As parents, we want to give our children all the guidance and tools possible to help them be happy and achieve in school. With the right SEN programme in place and support from parents and tutors, children with dyslexic are capable of learning and becoming high achievers.
Ideas for Parents
Using touch and smell, as well as the usual sight and hearing, can help children retain information using different parts of the brain. Writing words with pasta or glitter glue can help them focus on the words for longer, how letters are formed and the sounds they create. Getting outside can often help dyslexic children as well, why not try skipping while practicing spellings or jumping for each letter.
One of the best assistive pieces of technology I have come across is the hand held spell checker. As a phonetic speller myself, I was always struggling to spell words correctly. I knew it wasn’t right but couldn’t figure out the correct way to write it. The handheld spell checker changes your phonetic spelling to the correct way. For example if you typed in ‘fizix’ it would change to ‘physics’.
The prices can range from £10 to £50 depending on extra features you might want for your child. However I found that the cheaper one works great for its purpose and is easily available from Argos.
Nothing will excite children more than playing games and they can be very beneficial for children with dyslexia. For students that struggle with literacy Help Educational Games offer a range of games to be played on the child favourite device (weather it be iPad or PC). These help learners understand sounds that make up words and other literacy topics than many dyslexic learners struggle with. The competitive element and easy to navigate design are perfect for engaging children in small bursts of learning which are often the most beneficial.
Working with the School
Having a good relationship with your child’s school is one of the most important elements to their success. Since all children with dyslexia are different and require specific needs, finding what works best for them can be a long task. Updating teachers and SENCO’s on what you have found most successful at home and vice versa can mean that children get the correct support earlier on in their school life.

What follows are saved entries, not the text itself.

First-principles data

When a neutral thallium antisite on the lead site in Tl2PbHfSe4 [C2/c] (32-atom supercell, elemental reference states) is calculated with rev-vdW-DF2 (remark: doubtful: it includes the strain energy of another functional's geometry), the defect formation energy is 0.9 eV.

When the (1 0 1) surface of Mg3PtAu2 [P4/mmm] (film thickness 6.0 Å) is calculated with GGA-PBEsol, the work function is 3.9 eV.

When a two-dimensional structure of lead monoxide [Pnma] (4 ML) is calculated with LAK, the hole mass (harmonic mean over directions) is 2.341 m_e.

We ran PET-MAD-S 1.6+D3(BJ) (machine-learned potential) on ordered YSc0.5Al0.5N2 [C2/m] and found that its energy of formation is -1.8 eV/atom.

We ran GGA-PBEsol on the (110) surface of CrAs2 [C2/m] (8.8 Å film) (remark: doubtful) and found that its surface energy is 1.2 J/m2.

When the (0 1 0) surface of CaCuBi [Pnma] (film thickness 9.2 Å) is calculated with r²SCAN, the electron affinity is 3.2 eV.

When CrPS4 [C2/m] is calculated with HSE, the largest spin moment on one atom is 2.842 μB. Experiment gives it an ordered moment of 2.8 μB (for Cr, give or take 0.1, at 3 K, by neutron diffraction, on a powder).

When the (10-10) surface of Fe3Sn [P6_3/mmc] (film thickness 9.3 Å) is calculated with r²SCAN, the work function is 4.6 eV.

We ran rev-vdW-DF2 on ordered InGaTe2.5S0.5 [Cm] and found that its volume is 31 Å³/atom.

When the (1 0 0) surface of ordered In0.6Ga0.4As0.4Sb0.6 [I-4m2] (film thickness 6.6 Å) is calculated with r2SCAN+rVV10, the calculated band gap is 0.0 eV.

We ran r2SCAN+D3(BJ) on a neutral V-on-W antisite (site 2 of 2) in WVS2Se2 [Pm] (24-atom cell, from the pure elements) and found that its defect formation energy is -0.2 eV.

When the (10-11) surface of Rh2Ni3 [R-3m] (8.9 Å film) is calculated with GGA-PBEsol, the density of states within about 0.2 eV of the Fermi level is 1.720 states/eV per atom, the spin polarisation near the Fermi level is -31.98 % and the largest spin moment on one atom is 0.765 μB.

We ran PET-OMAD-S (machine-learned potential) on GaAl4N5 [Immm] (remark: without LO-TO splitting) and found that its top optical phonon is 766 cm-1.

We ran r²SCAN on magnesium replacing sodium (5-fold site) in disodium manganese diphosphate [P-1] (1 of 8 replaced) and found that its substitution energy is 1.4 eV.

We ran r²SCAN on a neutral missing boron atom (site 1 of 2) in Al3B2As5 [R3m] (70-atom supercell, elemental reference states) (remark: doubtful: the cells may differ in a second way, such as a distortion that only some of them made, so their differences needn't come from the stated change) and found that its defect formation energy is 1.2 eV.

When ScTaS4 [P2/m] is calculated with HSE06+D3, the lattice constant a is 5.912 Å, the lattice constant b is 3.531 Å, the lattice constant c is 6.199 Å, the density is 4.545 g/cm³, the mean distance to the nearest neighbour is 2.450 Å and the β of the conventional cell is 90.03 °.

When a neutral missing selenium atom (next to 3 Cd and 1 Hg) in Cd5HgS3Se3 [P3m1] (48-atom supercell, elemental reference states) is calculated with r²SCAN, the defect formation energy is 2.0 eV.

When a two-dimensional structure of Hf6Zr2Ti2Se19Cl is calculated with GGA-PBEsol, the lattice constant a is 7.326 Å, the lattice constant b is 15.96 Å and the height between the outermost atoms is 3.325 Å.

When the (100) surface of BaPtSi3 [I4mm] (8.8 Å film) is calculated with r²SCAN, the work function is 3.6 eV.

We ran vdW-DF3-opt1 on the (1 0 1) surface of Cu2SiSe4 [I-42m] (film thickness 14.2 Å) and found that its work function is 5.7 eV.

We ran r²SCAN on a neutral gold antisite on the scandium site in ScAu4Zn2Al [R-3m] (32-atom supercell, elemental reference states) and found that its defect formation energy is 2.2 eV.

When the (1 0 0) surface of CoNi3 [Imm2] (film thickness 6.1 Å) is calculated with GGA-PBEsol, the net moment is 1.0 μB/atom.

We ran mBEEF on a (010) film of Sc6Au5Ag (about 7 Å thick ({110} on the underlying cubic axes), with Li for the outermost Au) and found that its density of states within about 0.2 eV of the Fermi level is 1.291 states/eV per atom.

When a neutral Ti vacancy in TiP2S6 [R3] (36-atom cell, from the pure elements) is calculated with HSE06+D3(BJ) (remark: doubtful: it includes the strain energy of another functional's geometry), the defect formation energy is 9.4 eV.

When a neutral interstitial oxygen atom in Sc6AsP2Sb3 [C2/m] (36-atom simulation cell) is calculated with r²SCAN, the density of states within about 0.4 eV of the Fermi level is 0.229 states/eV per atom.

We ran HSE on a neutral H vacancy (site 2 of 2) in H2CuSeO5 [P-1] (36-atom cell, from the pure elements) (remark: doubtful: it includes the strain energy of another functional's geometry) and found that its defect formation energy is 3.5 eV.

When the (1 0 0) surface of Hf2Nb2CN2 [Imm2] (film thickness 6.6 Å) is calculated with GGA-PBEsol, the density of states within about 0.2 eV of the Fermi level is 0.531 states/eV per atom.

We ran HSE on tungsten replacing tantalum in K3ScTa2O9 [P-3m1] (dopant: W, 25%) and found that its density of states within about 0.4 eV of the Fermi level is 0.392 states/eV per atom.

We ran r2SCAN-L on molybdenum replacing tungsten in WZn6 [Fm-3m] (1 of 4 replaced) and found that its density of states within about 0.4 eV of the Fermi level is 0.552 states/eV per atom.

We ran r2SCAN+rVV10 on ZrVTe4 [P2/m] and found that its net moment is 0.2 μB/atom.

We ran PET-OMAD-S (machine-learned potential) on HfTiBi [Pnma] and found that its bulk modulus is 110 GPa.

We ran r2SCAN+rVV10 on the (100) surface of ZrNi2Si2 [P4/nmm] (7.6 Å film) and found that its work function is 4.5 eV.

Many dyslexic children struggle with homework because of the time it takes. Asking teachers for the homework schedule a month or so before can help you start to look up the topics and introduce them into everyday life for a little extra help when it comes up later on.
All children are unique and require individual resources and support. Finding this can be difficult but trying these few ideas and more can help children find the way that best helps them learn to be happy and achieve in school.